Updated

A U.S. special operations soldier was killed in action in eastern Afghanistan, U.S. military said Friday.

In a neighboring province, meanwhile, coalition troops arrested four people and seized weapons stored in caves by insurgents.

Petty Officer 1st Class David M. Tapper, 32, of Camden County, N.J., died from injuries suffered on Wednesday, the Defense Department said in Washington. The U.S. military's Central Command (search) said his injuries were sustained during a "hostile fire incident" around Orgun in Paktika province.

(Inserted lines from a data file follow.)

Approximate values from a learned model for known or invented materials (not simulated directly):

Within ML-r²SCAN with HSE06's shift, amorphous Si55Al34Pt11 oxynitride with 9% N (remark: a learned potential made the glass; this method failed a lab check) is found to have an estimated Tauc gap of 4.8 eV.

YZr2Rh9 (space group P4/mnc) was studied in ML-r2SCAN meta-GGA, where its bulk modulus equals 209 GPa.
At the ML-DFT (r2SCAN) level, the (010) facet of orthorhombic Ca3CdO4 in Pmn21 shows an E_SS − E_V (filled surface states) of 0.200 eV.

Estimates, from a fitted model

# ML-estimated C11 [GPa]; ML-estimated hardness [HV]
Cs3Cr2AgO8, 47, 226
AgRh3, 300, 147
Yb0.15Tb0.85, 51, 49.9
Rb2TmAgCl6, 46, 75
Co2La3, 53, 213
Rb2Ga3SnAs5, 65, 325
HoVS4, 100, 317
Tb0.2Ce0.8S, 200, 397
In0.8Co1.58Al4.74W0.88, 240, 699
Rb2NaScCl6, 43, 100
Cu2.9492Al0.8543Ga0.0545Be0.142, 160, 556
V0.05Mn0.95, 170, 732
Li3N0.9O0.1, 110, 443
Pm-3n Ti3Sn, 190, 670
Mg0.92Mn0.08O2H2, 140, 315
Al0.79Pt3.21, 330, 331
Fm-3m La0.98Mn0.02Te, 140, 151
KLiO, 90, 181
TmPt4Si, 270, 638
Be2In3Sn2Sb7, 76, 312
KSe, 30, 71
Ir3Mg, 360, 425
Mo3Sb6.1Te0.9, 180, 477
RbFeGe2S6, 52, 244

# Neural-network predictions for real and hypothetical materials (not simulated directly)

[ML-r2SCAN on a learned potential's paths] Ru2NiGaInZn2 (P-1, #2), Ru_i diffusion, path: the easiest: barrier height for migration = 0.80 eV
hexagonal Al7C3As3 (P63mc), paired C-on-As and As-on-C antisites, charge: 0; ML-r²SCAN; ΔE for site exchange of a nearby atom pair: 1.04 eV
orthorhombic TiFeSi2 (Immm), paired Ti-on-Si and Si-on-Ti antisites, charge: 0; ML-r²SCAN; ΔE for site exchange of a nearby atom pair: 2.45 eV
monoclinic U3Bi3Te4Se2 (Pc), paired Bi-on-Te and Te-on-Bi antisites, charge: 0; ML-r2SCAN+rVV10; ΔE for site exchange of a nearby atom pair: 0.25 eV
trigonal Y3NiIn5 (P31), paired Ni-on-Y and Y-on-Ni antisites, charge: 0; ML-r²SCAN; ΔE for site exchange of a nearby atom pair: 2.78 eV
EuZnSi (Pnma), Eu and Zn on each other's sites, charge: 0; ML-r²SCAN; ΔE for site exchange of a nearby atom pair: 2.77 eV
tetragonal AgGaS2 (I-42d), paired Ag-on-Ga and Ga-on-Ag antisites, charge: 0; ML-r²SCAN; ΔE for site exchange of a nearby atom pair: 1.80 eV
monoclinic ordered Al0.125Ga0.875N (Cm), paired Ga-on-Al and Al-on-Ga antisites, charge: 0; ML-r²SCAN; ΔE for site exchange of a nearby atom pair: -0.10 eV
tetragonal LiAlS2 (I-42d), paired S-on-Li and Li-on-S antisites, charge: 0; ML-r2SCAN+rVV10; ΔE for site exchange of a nearby atom pair: 4.53 eV
orthorhombic C3H6Cl4N3O2P3 (Cmc21), paired Cl-on-N and N-on-Cl antisites, charge: 0; ML-r²SCAN; ΔE for site exchange of a nearby atom pair: 2.64 eV
cubic In3CoSb4 (P-43m), paired Co-on-In and In-on-Co antisites, charge: 0; ML-r2SCAN+rVV10; ΔE for site exchange of a nearby atom pair: 1.40 eV
rhombohedral ordered GeTe0.5S0.5 (R3m), paired S-on-Te and Te-on-S antisites, charge: 0; ML-r2SCAN+rVV10; ΔE for site exchange of a nearby atom pair: -0.13 eV
Mo4Au3N (Pm-3m), Au and N on each other's sites, charge: 0; ML-r²SCAN; ΔE for site exchange of a nearby atom pair: 2.50 eV
orthorhombic RhSr2 (Fddd), paired Sr-on-Rh and Rh-on-Sr antisites, charge: 0; ML-r²SCAN; ΔE for site exchange of a nearby atom pair: 3.07 eV
hexagonal Zr3Co2RuGa3 (P-62m), paired Ga-on-Ru and Ru-on-Ga antisites, charge: 0; ML-r²SCAN; ΔE for site exchange of a nearby atom pair: 0.88 eV
rhombohedral ordered Ga0.25Al1.75O3 (R-3), paired Al-on-Ga and Ga-on-Al antisites, charge: 0; ML-r²SCAN; ΔE for site exchange of a nearby atom pair: -0.06 eV
monoclinic Ni2CaCu3F14 (C2/c), paired Ni-on-Ca and Ca-on-Ni antisites, charge: 0; ML-r²SCAN; ΔE for site exchange of a nearby atom pair: 1.23 eV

# Approximate values from a learned model for possibly hypothetical materials (not calculations)

FeMnOSe (P2₁/m), T = 300 K by ML-r2SCAN meta-GGA -> lattice thermal conductivity at a crystallite size of 100 nm 2.46 W m-1 K-1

Neural-network predictions for possibly hypothetical materials (not simulated directly):

With ML-HSE06, we obtain for an yttrium-on-boron substitution in CsTaB2O6 (No. 31) (remark: further charges may be stable) a (0/-) thermodynamic transition level above the valence band edge of 4.79 eV.
Calculations on Ni on Mg's site in MgGa2O4 (Imma) with ML-r2SCAN with HSE06 band edges (remark: further charges may be stable) yield a (0/-) thermodynamic transition level above the valence band edge of 4.91 eV.
Calculations on an antimony-on-germanium substitution in Ge5Si11 (No. 1) with ML-r2SCAN with HSE06 band edges (remark: further charges may be stable) yield a (0/-) thermodynamic transition level above the valence band edge of 1.30 eV.
With ML-HSE06, we obtain for Ag vacancy in Ag3PSe4 (Pmn21) (remark: further charges may be stable) a (0/-) thermodynamic transition level above the valence band edge of 0.07 eV.
With ML-r2SCAN with HSE06 band edges, we obtain for hydrogen in an interstitial position in BaNiO2 (No. 63) (remark: further charges may be stable) a (0/-) thermodynamic transition level above the valence band edge of 1.85 eV.
Calculations on a nickel-on-lead substitution in SrSbAsPbO7 (No. 109) with ML-r2SCAN with HSE06 band edges (remark: further charges may be stable) yield a (0/-) thermodynamic transition level above the valence band edge of 2.51 eV.
Calculations on Tl on Pb's site in K2PbCdO4 (P2/m) with ML-r2SCAN with HSE06 band edges (remark: further charges may be stable) yield a (0/-) thermodynamic transition level above the valence band edge of 0.99 eV.
With ML-r2SCAN with HSE06 band edges, we obtain for Fe on Be's site in BePuN2 (Pna21) (remark: further charges may be stable) a (0/-) thermodynamic transition level above the valence band edge of 1.71 eV.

On Thursday, the military said a coalition soldier had been slightly wounded by a bomb while on patrol in the same region. It was not immediately clear whether the two incidents were linked.

About 11,500 troops of the U.S.-led coalition are in Afghanistan hunting down remnants of the ousted Taliban regime (search) and its allies. In all, 31 U.S. soldiers have been killed in action in Afghanistan, and 162 wounded due to hostilities, the U.S. military said.

Attacks by alleged Taliban have increased, with a string of attacks in the country's south and east, including two deadly raids targeting Afghan police in Paktika last weekend -- reportedly launched by hundreds of guerrillas traveling in pickup trucks from the direction of neighboring Pakistan, a key U.S. ally in the war on terror.

The increased violence comes amid reports that Mullah Mohammed Omar (search), the leader of the Taliban regime ousted in 2001, has reorganized his fighters into regional commands around the country to carry out attacks.

Col. Rodney Davis, spokesman at Bagram Air Base, said Friday that special operations soldiers raided weapons caches used by insurgents in eastern Khost province and arrested four people.

In the raid Wednesday, the coalition seized numerous missiles, small arms ammunition, Russian and Chinese 60 mm mortar rounds, anti-personnel mines, automatic weapons and hand grenades. The weaponry was found stored in two compounds and three caves near the Neka Valley.

"Four persons were taken under control and the ordnance was seized and transported to Khost for destruction at a later date," Davis said in a statement from Bagram, the U.S.-led coalition's headquarters in Afghanistan.